The match-up is excellent. Great wrestling backgrounds, comfortable strikers, similar amount of fights for the UFC, mostly wins, and a pair of losses each. “It is definitely the type of opponent I'm looking for,” affirms Dollaway who is more than satisfied with the potential this fight has and what a win over Munoz would mean to his career. “He just lost a split decision to Yushin Okami who should be fighting for the world title. He's definitely right up there and a win over him would be huge for my career.”

One can never guess how a fight will play out, but Dollaway assures this won’t be a wrestling match because it simply isn’t. “If this was a wrestling match it would be a different story, but it's a fight,” remarks Dollaway, making it clear that just because someone has success in college wrestling doesn’t mean that will translate to MMA. “You can take all the wrestling credentials and throw them out the window. It is a whole different game once you start throwing punches. I've seen guys with great wrestling credentials get taken down by guys who don't have any.”

Besides the win streak, “The Doberman” is at an all-time high confidence wise because he is coming off a great training camp. Even better, it was a smooth and uneventful one. Dollaway has been a man without a gym for the better part of a year after leaving Arizona Combat Sports with Ryan Bader and Aaron Simpson. They had plans to start their own gym. In the mean time, they were forced to train almost solely in the Arizona State University wrestling room because other gyms would not take them in knowing they were breaking ground on a gym. But now their gym is open and they have a home to call their own at Power MMA & Fitness in Gilbert, Arizona.

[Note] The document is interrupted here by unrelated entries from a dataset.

Crystal	Space group	Theory	Remark	Result
KSb	P21/c	ML-r2SCAN+rVV10	-	Debye velocity 1.7 km s⁻¹
Y3Ir2Al9	Immm	ML-DFT (r2SCAN)	-	density 5.8 g/cm3
amorphous aluminum silicon hafnium oxynitride (Si/(Al+Si+Hf) = 0.31, Hf/(Al+Si+Hf) = 0.3, N/(N+O) = 0.36)	-	ML-r2SCAN+rVV10	a learned potential made the glass	⟨CN_cation⟩ 4.7
CdZn3Se4	Pc	ML-r2SCAN+rVV10	-	Poisson ratio 0.33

{"formula": "tetragonal BaHgBr2F2", "sg": "P4mm", "xc": "ML-r²SCAN shifted to the HSE06 gap", "direct absorption coefficient at 589 nm [per μm]": 0.0}
{"formula": "ZrGaPd4", "sg": "Cmmm", "xc": "ML-r²SCAN", "hyperbolic spectral bandwidth Δ(ħω) [eV]": 0.000}
{"formula": "NiAl2Si2", "sg": "C2/m", "xc": "ML-r²SCAN", "remark": "probably metallic, and in good metals electrons carry most of the heat", "minimum lattice contribution to the thermal conductivity [W/(m K)]": 1.33}
{"formula": "monoclinic Li7Ca4Te4O14", "sg": "Cm", "case": "at 300 K", "xc": "ML-r²SCAN", "coherences' conductivity κC as a percentage of total lattice thermal conductivity": 17.4}
{"formula": "NiRuV2", "sg": "P4/mmm", "xc": "ML-r²SCAN", "hyperbolic spectral bandwidth Δ(ħω) [eV]": 0.000}
{"formula": "OSb2Te", "sg": "R-3m", "xc": "ML-r²SCAN+rVV10", "Debye characteristic temperature [K]": 177}
{"formula": "orthorhombic Sc-Ir-Cu compound Sc6Ir5Cu", "sg": "Immm", "xc": "ML-r²SCAN", "estimated band gap in the presence of spin-orbit coupling [eV]": 0.00}
{"formula": "rhombohedral barium cerium cadmium sulfide Ba3CeCdS6", "sg": "R-3c", "xc": "ML-r²SCAN+rVV10 shifted to the HSE06 gap", "ordinary index no at 589 nm (E ⊥ c)": 2.59}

Values estimated by a neural network for known or invented materials (not calculations)

1. KSr16CrBrO24 (P-1): ML-HSE06 predicted E_gap 1.70 eV
2. SrMnCoP2 (I-4m2): ML-HSE06 predicted E_gap 0.00 eV
3. Si5Pb(AsO4)6 (P1): ML-HSE06 predicted E_gap 5.44 eV
4. Sr16Al24O48RuS3 (F-43m): ML-HSE06 predicted E_gap 2.41 eV
5. Rb2Nb2Sb2S11 (P21/m): ML-HSE06 predicted E_gap 1.58 eV
6. full-Heusler Ru2CrGe: ML-HSE06 predicted E_gap 0.31 eV
7. Ce2Hf3Th4O18 (C2/m): ML-HSE06 predicted E_gap 3.42 eV
8. SiSeI (C2/m): ML-HSE06 predicted E_gap 2.56 eV
9. Hg3ZrS2F6 (P-3m1): ML-HSE06 predicted E_gap 4.68 eV
10. Cs3CeY2S6 (C2/m): ML-HSE06 predicted E_gap 2.68 eV
11. NdCuOSe (P4/nmm): ML-HSE06 (remark: 4f levels left out) predicted E_gap 2.57 eV
12. AuTa3O8 (C2/m): ML-HSE06 predicted E_gap 2.79 eV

{"compound": "RuIr3", "space_group": "C2/m", "method": "ML-r²SCAN", "C44 [GPa]": 234}
{"compound": "InGa4CoSb5P", "space_group": "C2", "method": "ML-r²SCAN+rVV10 and r²SCAN", "C44 [GPa]": 40}
{"compound": "V4IrInC2", "space_group": "I4/mmm", "method": "ML-r²SCAN", "C44 [GPa]": 118}
{"compound": "LaY2Rh", "space_group": "Pnma", "method": "ML-r²SCAN", "C44 [GPa]": 20}
{"compound": "BaAu2ZnCo", "space_group": "I-4m2", "method": "ML-r²SCAN", "C44 [GPa]": 25}
{"compound": "ZrSc5Ni2P4Au3", "space_group": "P-3m1", "method": "ML-r²SCAN", "C44 [GPa]": 45}
{"compound": "Sr3MnO5", "space_group": "I4/mcm", "method": "ML-r²SCAN+rVV10", "C44 [GPa]": 50}
{"compound": "LuYO2", "space_group": "C2", "method": "ML-r²SCAN", "C44 [GPa]": 55}
{"compound": "GaNiBi2SbAsO7", "space_group": "P4/mmm", "method": "ML-r²SCAN", "C44 [GPa]": 42}
{"compound": "Sr2MgGa", "space_group": "Fm-3m", "method": "ML-r²SCAN", "C44 [GPa]": 29}
{"compound": "SrAuZn", "space_group": "Pmma", "method": "ML-r²SCAN", "C44 [GPa]": 19}
{"compound": "Ru3Pd2In", "space_group": "P4/mmm", "method": "ML-r²SCAN", "C44 [GPa]": 108}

1. Ga3LaY (space group Cmcm, orthorhombic): ML-DFT (r2SCAN) visible light transmittance of a 10 nm film 30.5 %
2. Pd2PtV8 (space group C2/m, monoclinic): ML-DFT (r2SCAN) visible light transmittance of a 10 nm film 14.7 %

Estimates, from a fitted model

# ML-estimated band gap [eV]; ML-estimated thermal conductivity k [W/mK]; ML-estimated Debye temperature [kelvins]; ML-estimated volume per atom [Å³]; ML-estimated formation enthalpy [eV atom⁻¹]
Ag2SnTe3: 0.23 0.57 140 32.1 -0.15
BaAs2Ge: 0.85 2.42 210 28.1 -0.68
Lu₀.₀₁Ga₁.₉₉Se₂.₉₉: 2.20 1.79 240 24.6 -0.85
Ba₃Bi₂S₁₁TeTi: 1.43 0.54 210 27.0 -1.17
Ba₃Cr₁.₉₂Fe₀.₀₈S₇: 1.18 0.96 240 25.2 -1.63
KVNa₂S₄: 2.19 1.17 230 24.8 -1.20
PtSe: 0.76 11.3 190 20.7 -0.32
Al₀.₉Ga₀.₁As₀.₆₅Sb₀.₃₅: 1.70 11.3 340 24.8 -0.45
Lu₀.₈₉Nd₀.₁₁VO₄: 3.70 6.8 400 13.13 -3.15
Li₀.₀₆Na₀.₉₄Cd₄As₃: 0.48 1.47 190 24.3 -0.25
NdV₀.₇P₀.₃O₄: 3.48 3.55 410 13.55 -3.21
Cd3AgPSe0.6S5.4: 2.37 0.70 220 22.9 -0.55
MnI₂O₄: 2.62 1.75 230 17.00 -0.90
NaSnPS4: 2.52 0.98 220 24.0 -0.66
Sr₂.₉₁La₀.₀₉Sb₂.₃₇Ge₀.₆₃Se₈: 1.06 0.457 200 28.1 -1.10
Li2Pt0.9Ir0.1O3: 1.25 4.85 380 9.28 -1.51
Cd₂SO₅: 4.42 2.43 300 13.20 -1.56
Eu₂Nd₆Sr₂Te₃Se₁₀: 1.47 0.91 210 28.8 -2.12
Ti₀.₉₅Mo₀.₀₅ErO₃: 1.30 2.99 460 11.53 -3.58
RuAs₀.₈₄Sb₁.₁₆: 0.46 10.4 390 19.12 -0.27
MnC2(ON)2: 4.59 3.68 340 13.02 -0.76
Bi₉I₂Cl₃O₁₁: 2.47 0.80 180 20.1 -1.26
Ca0.9Zn0.1O: 6.18 5.9 600 13.52 -3.14
VRbK₂S₄: 2.29 1.02 200 29.1 -1.29
CsAg₂.₅₅Na₀.₄₅Se₂: 1.04 0.249 150 26.6 -0.64
Mg(LaS2)2: 2.87 1.51 290 23.4 -2.24
K₄Tc₀.₈Hg₀.₂Se₄HO₀.₅: 1.53 0.68 160 28.4 -1.03
GdCs₃Cl₆: 5.78 0.78 150 37.8 -2.45
Li₀.₈H₀.₂B₃O₅: 7.55 3.76 660 8.97 -2.61
Eu₂B₅IO₉: 3.11 3.27 390 13.22 -2.83
Zr₀.₂₅V₀.₇₅C₁₂: 1.60 51 860 9.28 0.04
HoNaS₂O₈: 7.34 2.52 390 12.57 -2.33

Learned estimates of DFT results for materials that may not exist (not calculations).

[ML-r²SCAN+rVV10] BeF₂(101̄1)/Li₂O(111) interface: interface dipole (ID) = 1.81 eV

Within ML-r2SCAN, SiO₂/HfO₂ (amorphous, oxide dipole layer with Pd/Be = 75/25) (remark: a learned potential made the glass; this method failed a lab check; the HfO2 is largely crystalline) is found to have a threshold voltage shift ΔV_th of -0.286 V.
SiO₂/HfO₂ (amorphous, oxide dipole layer with Nb/Ti = 75/25) was studied in ML-r2SCAN (remark: a learned potential made the glass; this method failed a lab check; the HfO2 is largely crystalline), where its threshold voltage shift ΔV_th equals -0.199 V.
Within ML-r2SCAN, SiO₂/HfO₂ (amorphous, oxide dipole layer with Cs/Li = 75/25) (remark: a learned potential made the glass; this method failed a lab check; the HfO2 is largely crystalline) is found to have a threshold voltage shift ΔV_th of -2.052 V.
Within ML-r2SCAN, SiO₂/HfO₂ (amorphous, oxide dipole layer with Nd/Sr = 75/25) (remark: a learned potential made the glass; this method failed a lab check; the HfO2 is largely crystalline) is found to have a threshold voltage shift ΔV_th of -0.774 V.
Within ML-r2SCAN, SiO₂/HfO₂ (amorphous, oxide dipole layer with Ta/Y = 50/50) (remark: a learned potential made the glass; this method failed a lab check; the HfO2 is largely crystalline) is found to have a threshold voltage shift ΔV_th of -0.194 V.
SiO₂/HfO₂ (amorphous, oxide dipole layer with La/Ti = 75/25) was studied in ML-r2SCAN (remark: a learned potential made the glass; this method failed a lab check; the HfO2 is largely crystalline), where its threshold voltage shift ΔV_th equals -0.496 V.
SiO₂/HfO₂ (amorphous, oxide dipole layer with Pb/Ba = 75/25) was studied in ML-r2SCAN (remark: a learned potential made the glass; this method failed a lab check; the HfO2 is largely crystalline), where its threshold voltage shift ΔV_th equals -1.106 V.
SiO₂/HfO₂ (amorphous, oxide dipole layer with Ti/P = 75/25) was studied in ML-r2SCAN (remark: a learned potential made the glass; this method failed a lab check; the HfO2 is largely crystalline), where its threshold voltage shift ΔV_th equals -0.207 V.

# Approximate values from a learned model for possibly hypothetical materials (not simulated directly)

ML-DFT-r2SCAN gives FrUZnGeBiO8 in C2, no. 5 a frequency of the highest phonon mode of 841 cm⁻¹.
ML-DD-r2SCANH with spin-orbit coupling gives Sr2SiO4 in P63 an offset of the lowest direct gap above the band gap computed with DD-r²SCANH of 0.024 eV.
ML-r2SCAN+rVV10 and r2SCAN gives CsBa2SnTe4Cl in I4/mcm, no. 140 a polaron binding energy Ep (holes) of 34 meV.
ML-DFT-r2SCAN predicts that La6Y3Mg2In4Ni9 in P-62m, no. 189 has an imaginary dielectric function ε2 (interband only) at 1.5 eV of 23.9.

Values estimated by a neural network for possibly hypothetical materials (not calculations)

ML-r2SCAN+rVV10 gives Al2GaAs3 (Cmc21) a cohesive energy of 3.81 eV per atom.
ML-r2SCAN+rVV10 gives MgAl2As2Se (Pmn21) a cohesive energy of 3.85 eV per atom.
ML-r2SCAN predicts that Al<sub>36</sub>AsN<sub>35</sub> (Pm) has a cohesive energy of 5.74 eV per atom.
ML-r2SCAN+rVV10 predicts that BiSb (F-43m) has a cohesive energy of 2.55 eV per atom.
ML-r2SCAN+rVV10 gives Y<sub>3</sub>LiK<sub>2</sub>S<sub>6</sub> (Cc) a cohesive energy of 5.07 eV per atom.
ML-r2SCAN gives La<sub>3</sub>BC<sub>2</sub> (Pmmn) a cohesive energy of 5.82 eV per atom.
ML-r2SCAN gives PdC (P2/m) a cohesive energy of 5.53 eV per atom.
ML-r2SCAN+rVV10 predicts that ordered Cs<sub>0.5</sub>Rb<sub>1.5</sub>AgAs (Pm) has a cohesive energy of 2.46 eV per atom.
ML-r2SCAN gives Sr4Mg10Zn28Cr3 (P-4m2) a cohesive energy of 1.88 eV per atom.
ML-r2SCAN gives NiMg<sub>2</sub>SrBa<sub>2</sub>O<sub>6</sub> (P4/mmm) a cohesive energy of 5.12 eV per atom.
ML-r2SCAN predicts that CuAs<sub>2</sub>SiO<sub>2</sub> (P6<sub>3</sub>/mmc) has a cohesive energy of 4.41 eV per atom.
ML-r2SCAN predicts that MgBeGeO4 (R-3) has a cohesive energy of 5.45 eV per atom.
ML-r2SCAN gives Ti<sub>8</sub>Sc<sub>2</sub>SiB<sub>2</sub> (P4/mmm) a cohesive energy of 5.13 eV per atom.
ML-r2SCAN predicts that Sr<sub>2</sub>ZrSi<sub>3</sub>AgAs<sub>3</sub> (I-4m2) has a cohesive energy of 4.11 eV per atom.
ML-r2SCAN gives Ni<sub>19</sub>Ag<sub>2</sub>Si<sub>6</sub>O<sub>32</sub> (R3m) a cohesive energy of 5.26 eV per atom.
ML-r2SCAN predicts that NaRb<sub>2</sub>AsO<sub>4</sub> (P2<sub>1</sub>) has a cohesive energy of 3.93 eV per atom.
ML-r2SCAN+rVV10 gives TeAs2P2Se (P2/m) a cohesive energy of 3.02 eV per atom.
ML-r2SCAN+rVV10 predicts that Ac<sub>3</sub>SbS<sub>6</sub> (P2<sub>1</sub>/m) has a cohesive energy of 5.29 eV per atom.
ML-r2SCAN gives Ga<sub>3</sub>Rh<sub>2</sub>Fe (P-3m1) a cohesive energy of 4.50 eV per atom.
ML-r2SCAN+rVV10 gives Y3Al5S12 (P21/m) a cohesive energy of 5.15 eV per atom.
ML-r2SCAN predicts that Ca3Ag3P (Cmcm) has a cohesive energy of 3.18 eV per atom.
ML-r2SCAN predicts that Ti<sub>3</sub>SnAs<sub>2</sub>Ir<sub>3</sub> (P6<sub>3</sub>mc) has a cohesive energy of 5.68 eV per atom.
ML-r2SCAN+rVV10 predicts that GaAl<sub>2</sub>Y (Fm-3m) has a cohesive energy of 4.11 eV per atom.
ML-r2SCAN gives Pa<sub>2</sub>YTlO<sub>8</sub> (I-4) a cohesive energy of 6.63 eV per atom.
ML-r2SCAN predicts that InF3 (R3m) has a cohesive energy of 4.02 eV per atom.
ML-r2SCAN+rVV10 predicts that MnP<sub>2</sub>S<sub>6</sub> (Fdd2) has a cohesive energy of 3.61 eV per atom.
ML-r2SCAN gives VTi<sub>2</sub>MgN<sub>4</sub> (P2/c) a cohesive energy of 5.97 eV per atom.
ML-r2SCAN predicts that CoGa<sub>2</sub>Ti<sub>6</sub>Y<sub>2</sub> (P6<sub>3</sub>/mmc) has a cohesive energy of 4.52 eV per atom.
ML-r2SCAN gives Hg<sub>6</sub>GaTi<sub>3</sub>La (Pmm2) a cohesive energy of 2.45 eV per atom.
ML-r2SCAN predicts that Cs2Rb3V5N10 (Fd-3m) has a cohesive energy of 4.67 eV per atom.
ML-r2SCAN+rVV10 predicts that Bi3B4Br5 (P21/m) has a cohesive energy of 3.82 eV per atom.
ML-r2SCAN gives ThMg3Cr4 (R-3m) a cohesive energy of 3.07 eV per atom.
Task: estimate the ML-r2SCAN meta-GGA result for the (001) facet of CaHfSb (P4/nmm, No. 129).
Answer: workfunction 2.22 eV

Output of a DFT surrogate (not simulated directly).

Q: What does ML-DFT-r2SCAN give for ScRu5 (Cmmm)?
A: The elastic shear modulus is 116 GPa.

Q: What does ML-r2SCAN+rVV10 give for KMg2BiTe (Pnma, no. 62)?
A: The elastic shear modulus is 15.7 GPa.

Q: What does ML-r2SCAN+rVV10 give for (NO)(PF5)(PF6) (P1, no. 1)?
A: The elastic shear modulus is 7.1 GPa.

Q: What does ML-DFT-r2SCAN give for Nb4Ga6Te5C2N (C2/m, no. 12)?
A: The elastic shear modulus is 25.5 GPa.

Q: What does ML-DFT-r2SCAN give for HfTi2Co2Ir2Pt4 (R-3, no. 148)?
A: The elastic shear modulus is 95 GPa.

Task: estimate the ML-DFT-r2SCAN result for Mg4Ti2IrPt3 (C2).
Answer: elastic shear modulus 51 GPa

Q: What does ML-DFT-r2SCAN give for VZn3 (I4/mmm)?
A: The elastic shear modulus is 70 GPa.

Q: What does ML-r2SCAN+rVV10 give for C6H10Cl6O2 (P2_1/c, no. 14)?
A: The elastic shear modulus is 5.3 GPa.

Q: What does ML-DFT-r2SCAN give for Al2Ge2O7 (P-31m, no. 162)?
A: The elastic shear modulus is 86 GPa.

Task: estimate the ML-r2SCAN+rVV10 result for Rb2CaSi4O10 (P-1, no. 2).
Answer: elastic shear modulus 26.3 GPa

Q: What does ML-r2SCAN+rVV10 give for Fr6Te2S (P-62m, no. 189)?
A: The elastic shear modulus is 5.5 GPa.

Task: estimate the ML-DFT-r2SCAN result for TiCo2Ga4 (Cmmm, no. 65).
Answer: elastic shear modulus 71 GPa

Task: estimate the ML-DFT-r2SCAN result for Si9Tc4AsP5W2 (I4mm, no. 107).
Answer: elastic shear modulus 160 GPa

Q: What does ML-DFT-r2SCAN give for Na2Hf(PO4)2 (P-3, no. 147)?
A: The elastic shear modulus is 28.5 GPa.

Task: estimate the ML-DFT-r2SCAN result for Tm8Ge4Ir3Rh9 (R-3m, no. 166).
Answer: elastic shear modulus 68 GPa

Q: What does ML-r2SCAN+U give for LiMn2AgS2O8F2 (P-1, no. 2)?
A: The elastic shear modulus is 24.1 GPa.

compound; symmetry; method; absorption cross section per particle volume (C_abs/V) for a small sphere immersed in water, 400 to 700 nm [μm²/μm³]
monoclinic La6AsP2Se3; C2/m, monoclinic; ML-r2SCAN+rVV10; 7.57
trigonal Y2Cu6Al; P-3m1, trigonal; ML-DFT (r2SCAN); 25.2
tetragonal Ba3Sr8Mg3Ni; P42/mmc, tetragonal; ML-DFT (r2SCAN); 51.9
hexagonal ScCo3Pt2; P6/mmm, hexagonal; ML-DFT (r2SCAN); 13.9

ML estimates for known or invented materials (not calculations).

Hg2Rb2Si2O7 (space group No. 34)
functional: ML-DFT-r2SCAN
remark: without LO-TO splitting
highest optical phonon frequency at Γ: 1050 cm^-1

Pd21Ir3Cu8Sc32 (space group No. 123)
functional: ML-DFT-PBEsol
formation energy: -0.7 eV per atom

Cu3Au(111) coating on spinel-structured MgAl2O4(001)
functional: ML-r²SCAN+rVV10
remark: this method failed a lab check
ideal work of separation (W_sep): 0.7 J/m²

Rh2ScRb3O6 (space group No. 12)
functional: ML-DFT-r2SCAN
predicted VBM–CBM gap: 1.9 eV

CdSiP2 (space group No. 79)
functional: ML-DFT-r2SCAN
remark: without LO-TO splitting
highest optical phonon frequency at Γ: 497 cm^-1

Zn7H4P6O24 (space group No. 2)
functional: ML-DFT-r2SCAN
shear modulus: 35 GPa

MgSnB2O6 (space group No. 166)
functional: ML-r²SCANh
static dielectric constant κ: 8

BeB4S7 (space group No. 147)
functional: ML-DFT-r2SCAN
predicted VBM–CBM gap: 2.3 eV

HfGeBi (space group P4/nmm)
functional: ML-DFT-r2SCAN
electron-phonon resistivity at 300 K: 21 μΩ-cm

FeNbTa(110) surface (space group No. 46)
functional: ML-DFT-r2SCAN
work function φ: 3.9 eV

K3Li4TlZnGeP6 (space group P-1)
functional: ML-DFT-r2SCAN
formation energy: -0.5 eV per atom

melt-quenched amorphous (In2O3)0.538(WO3)0.277(ZnO)0.185
functional: ML-r²SCAN+rVV10
remark: a learned potential made the glass
E: 92 GPa

GaLi2BS4 (space group No. 7)
functional: ML-DFT-HSE06
predicted VBM–CBM gap: 4.3 eV

Ti2Ca2Rb2O7(10-10) surface (space group No. 162)
functional: ML-DFT-r2SCAN
IP: 4.3 eV

Ga2Sr2O5 (space group No. 46)
functional: ML-DFT-r2SCAN
average linear thermal expansivity at room temperature: 11 ppm/°C

melt-quenched amorphous W0.55Si0.35La0.1O1.757N0.495
functional: ML-r²SCAN+rVV10
remark: a learned potential made the glass
E: 71 GPa

PdSr3Li (space group No. 2)
functional: ML-DFT-r2SCAN
compression modulus: 17 GPa

Y3TlRb4O8 (space group No. 166)
functional: ML-DFT-r2SCAN
formation energy: -2.5 eV per atom

Dy2Si2O7 (space group No. 227)
functional: ML-DFT-r2SCAN
high-frequency dielectric constant ε∞: 3.9

Ca(001) coating on spinel-structured MgAl2O4(001)
functional: ML-r²SCAN+rVV10
remark: this method failed a lab check
ideal work of separation (W_sep): 0.6 J/m²

Pd3SnFe6Al (space group No. 129)
functional: ML-DFT-r2SCAN
compression modulus: 152 GPa

Al2InSb3(010) surface (space group No. 44)
functional: ML-r²SCAN+rVV10
surface energy γ: 0.7 J/m²

amorphous Si93Mg7 oxynitride with 35% N
functional: ML-DFT-r2SCAN
remark: a learned potential made the glass
energy of formation per atom: -2.2 eV per atom

SnZnNi (space group No. 216), neutral Ni vacancy (V_Ni), in the nickel-rich limit
functional: ML-DFT-r2SCAN
formation enthalpy: 0.7 eV

TeO2 (space group P41212), Se on Te's site, in the growth that favours it most
functional: ML-r²SCAN with HSE06 band edges
remark: further charges may be stable
formation energy ΔEf with the Fermi level at the center of the bandgap: 0.5 eV

Cd4Mg3Ho2Te6S4 (space group No. 2)
functional: ML-r²SCAN+rVV10
shear modulus: 18 GPa

TiNiO3 (space group No. 161), vacancy-mediated Ni self-diffusion, ion charge: 2, path: the easiest
functional: ML-HSE06 on a learned potential's paths
barrier height for migration: 2.0 eV

GaN(000-1) covered by VPd3
functional: ML-DFT-r2SCAN
interface energy: 1.3 J/m²

ordered Cs0.5Na0.5I(001) surface (space group No. 15)
functional: ML-DFT-r2SCAN
IP: 5.8 eV

Hf2CuO5 (space group No. 19)
functional: ML-DFT-r2SCAN
electron effective mass: 14 mₑ

Pd4Co2Zr2SeO18 (space group No. 1)
functional: ML-r²SCAN, quasi-harmonic to first order
r²SCAN orientation-averaged coefficient of linear thermal expansion at room temperature: 5 ppm/°C

VAg3Se4 (space group No. 15)
functional: ML-DFT-HSE06
high-frequency dielectric constant ε∞: 6.8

“We've been in our own gym this whole training camp. We haven't had to hop around to different gyms like in the Doerksen fight. That experience was a nightmare. But we found a way to fight through the adversity and got the job done. It's definitely been nice to have a spot to go to every day and no worries about somebody telling us when we can train. We could just get down to business and focus on the fight.”

“The Doberman” sounds happy and secure with his place in the UFC and even more so with his preparation for his opponent. “It is easy to train for Mark because we have a lot of guys like him; Aaron is almost a mirror image of Mark,” said Dollaway, who explains that Simpson and Munoz throw a lot of the same punches and have a takedown heavy offense. “It has been great having Aaron here and having all the other D-1 wrestlers coming in to work out with me. They provide great training partners. Every day you go in and you know you are going to get good work.”

The new gym has been busier than Grand Central Station with UFC stars from past and present. “Robbie Lawler is with us full time now, Kyle Kingsbury was down doing some of his camp here, and DaMarques Johnson was here.” For Dollaway, these new looks and new techniques make training more exciting than ever. “It reminds of the days when we were at Arizona State training with your teammates and friends. It's awesome.”

On March 3rd, live on Versus, a wholly focused and ever improving CB Dollaway will be ready and waiting to take on his next challenger: Mark Munoz. As Mike Tyson once said, “There's nothing more deadly or more proficient than a happy fighter.” Hopefully, Munoz is equally as prepared as his opponent, because with a new gym, a three fight win streak, dangerous submissions, more confidence in his stand-up, and his wrestling pedigree, “The Doberman” is fighting happy.